In an arithmetic sequence, the common difference \(d\) is the constant amount that you add to each term to get to the next term. This constant difference is what makes the sequence "arithmetic." To find \(d\), simply subtract any term from the term that comes after it. In our example, the sequence starts with the terms \(0, \ \frac{1}{2}, \ 1, \ \frac{3}{2}, \ \text{and} \ 2\). By subtracting each term from the subsequent term:

• \(\frac{1}{2} - 0 = \frac{1}{2}\)
• \(1 - \frac{1}{2} = \frac{1}{2}\)
• \(\frac{3}{2} - 1 = \frac{1}{2}\)
• \(2 - \frac{3}{2} = \frac{1}{2}\)

This confirms that the common difference is \(d = \frac{1}{2}\).

Graphing an arithmetic sequence can help you visualize the growth of the sequence over time. To graph, simply create a set of coordinate points using the term's index \(n\) as the x-value and the term's value \(a_n\) as the y-value. In our sequence

• The point for \(n=1\) is \((1, 0)\)
• The point for \(n=2\) is \((2, \frac{1}{2})\)
• The point for \(n=3\) is \((3, 1)\)
• The point for \(n=4\) is \((4, \frac{3}{2})\)
• The point for \(n=5\) is \((5, 2)\)

Plot these points on a graph. The x-axis will show the position of the term and the y-axis will show its value.
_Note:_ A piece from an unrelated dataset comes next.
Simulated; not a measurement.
{"formula": "Ta2Nb7", "space_group": "C2/m", "property": "relaxed structure and formation energy", "method": {"name": "r²SCAN", "program": "dft", "known_error": "On alloys and other crystals with few anions or none in our tests, it missed measured formation enthalpies by 0.05 eV per atom and volumes by 1.5% on average. Its competing phases and elements may have used any of our builds. Put on one zero, their energies agreed within 0.13 meV per atom in nine of ten, but about one magnetic run in fifty ended in another state."}, "notes": ["A learned potential took the relaxation's first steps, and DFT finished it. No distortion of lower symmetry was looked for, except any that an order of spins or orbitals brings, so the crystal may be unstable against one.", "The values with spin–orbit coupling rest on a further run, with no atom moved. All the others leave it out.", "The hull is built from a list of measured and predicted phases of these elements, in the same method. Most of those were relaxed by a learned potential and then loosely by DFT, which in a few left the potential's cell as it was.", "In our tests the cohesive energies of 22 transition metals missed by 0.4 eV per atom on average, and a compound carries its elements' errors in proportion.", "The states at the Fermi level are averaged over about 0.1 eV.", "A label such as Nb1 counts that element's sites, in the structure's order.", "The formation energy is relative to bcc Ta and bcc Nb.", "Our list of phases has no other structure of this formula, so none was compared."], "structure": {"cell": {"a": 13.627, "b": 4.683, "c": 5.469, "beta": 111.62}, "sites": [["Ta", "4i", 0.112, 0, 0.5596], ["Nb", "2a", 0, 0, 0], ["Nb", "4i", 0.2245, 0, 0.1191], ["Nb", "4i", 0.3342, 0, 0.6688], ["Nb", "4i", 0.4463, 0, 0.2241]], "relaxed_in": "r²SCAN", "before_relaxation": {"source": "a guess, made by putting other elements into another crystal's structure, and relaxing or resizing it with learned potentials", "space_group": "C2/m", "cell": {"a": 13.644, "b": 4.708, "c": 5.498, "beta": 111.5}, "sites": [["Ta", "4i", 0.1119, 0, 0.5585], ["Nb", "2a", 0, 0, 0], ["Nb", "4i", 0.2247, 0, 0.1189], ["Nb", "4i", 0.3343, 0, 0.6687], ["Nb", "4i", 0.4467, 0, 0.2263]]}}, "values": {"formation_energy_eV_per_atom": -0.001, "energy_above_hull_meV_per_atom": 3, "cohesive_energy_eV_per_atom": 6.77, "band_gap_eV": 0.0, "states_at_fermi_level_per_eV_per_atom": 1.34, "unenhanced_sommerfeld_coefficient_mJ_per_K2_per_mol_of_atoms": 3.15, "density_g_per_cm3": 10.36, "volume_Å3_per_atom": 18.03, "magnetic_order": "none", "formation_energy_with_spin_orbit_eV_per_atom": -0.002, "band_gap_with_spin_orbit_eV": 0.0, "states_at_fermi_level_with_spin_orbit_per_eV_per_atom": 1.35, "dimensions_of_bonding": 3, "is_polar": false, "nearest_neighbours_Å": {"Nb–Nb": 2.82, "Ta–Nb": 2.86}, "neighbours": {"Ta": "13 Nb (7 at 2.86 to 2.87 and 6 at 3.26 to 3.30 Å) and 1 Ta at 2.88 Å", "Nb1": "10 Nb (4 at 2.86, 2 at 2.88 and 4 at 3.29 Å) and 4 Ta (2 at 2.87 and 2 at 3.29 Å)", "Nb2": "10 Nb (7 at 2.82 to 2.89 and 3 at 3.32 to 3.35 Å) and 4 Ta (1 at 2.87, 2 at 3.26 and 1 at 3.30 Å)", "Nb3": "11 Nb (5 at 2.82 to 2.86 and 6 at 3.29 to 3.32 Å) and 3 Ta (1 at 2.86 and 2 at 2.87 Å)", "Nb4": "10 Nb (6 at 2.83 to 2.86 and 4 at 3.29 to 3.35 Å) and 4 Ta (2 at 2.86 and 2 at 3.30 Å)"}, "lowest_mixture_of_other_formulas": [{"formula": "Ta3Nb13", "space_group": "Amm2", "share_of_atoms": 0.837, "formation_energy_eV_per_atom": -0.003, "structure_is_from": "Alexandria"}, {"formula": "Ta2Nb3", "space_group": "C2/m", "share_of_atoms": 0.163, "formation_energy_eV_per_atom": -0.005, "structure_is_by_analogy": true}], "energy_above_that_mixture_meV_per_atom": 3}, "notes_on_the_results": {"notes": ["The relaxed crystal is itself among the listed phases, one built by analogy with a form of TiTa₂Nb₆.", "No lower state came from starting with parallel or opposed spins."]}, "run_times": {"relaxation_and_ground_state": ["The learned potential PET-MAD, first guess at the structure, which DFT may not use (9 atoms): 11 s on 4 vCPUs (AMD EPYC).", "r²SCAN single point, 20 runs (9 atoms): from 12 s (60 k-points, spin-polarised) to 36 s (200 k-points, spin-polarised, light settings) on 4 vCPUs (AMD EPYC), summing to 7.3 min.", "r²SCAN single point (9 atoms, 576 k-points): 10 s on 16 vCPUs (AMD EPYC).", "r²SCAN relaxation, 2 runs (9 atoms, 5 steps): 11 s (243 k-points) and 16 s (576 k-points) on 16 vCPUs (AMD EPYC).", "r²SCAN single point with band energies (9 atoms, 315 k-points, bands at 372 k-points): 16 s on 16 vCPUs (AMD EPYC).", "r²SCAN single point with density of states (9 atoms, 128 k-points, 1,024-point k-mesh for the density of states): 11 s on 16 vCPUs (AMD EPYC).", "r²SCAN+SOC single point with density of states (9 atoms, 128 k-points, 1,024-point k-mesh for the density of states): 38 s on 16 vCPUs (AMD EPYC).", "Together these used 57 vCPU-minutes."]}}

Joining these points with a straight line will represent the arithmetic sequence visually, showing a clear, linear pattern.

The n-th term formula \(a_n = \frac{1}{2}(n-1)\) allows you to find any term in the arithmetic sequence without having to list all the previous terms. In this formula:

• \(a_n\) is the term number \(n\)
• \(n-1\) represents how many common differences are added to the first term
• \(\frac{1}{2}\) is the common difference \(d\)

You can observe this in action by substituting different values of \(n\) into the formula:

• If \(n = 1\), \(a_1 = \frac{1}{2}(1-1) = 0\)
• If \(n = 2\), \(a_2 = \frac{1}{2}(2-1) = \frac{1}{2}\)
• If \(n = 3\), \(a_3 = \frac{1}{2}(3-1) = 1\)

This formula is a convenient tool for quickly calculating the value of any term within an arithmetic sequence.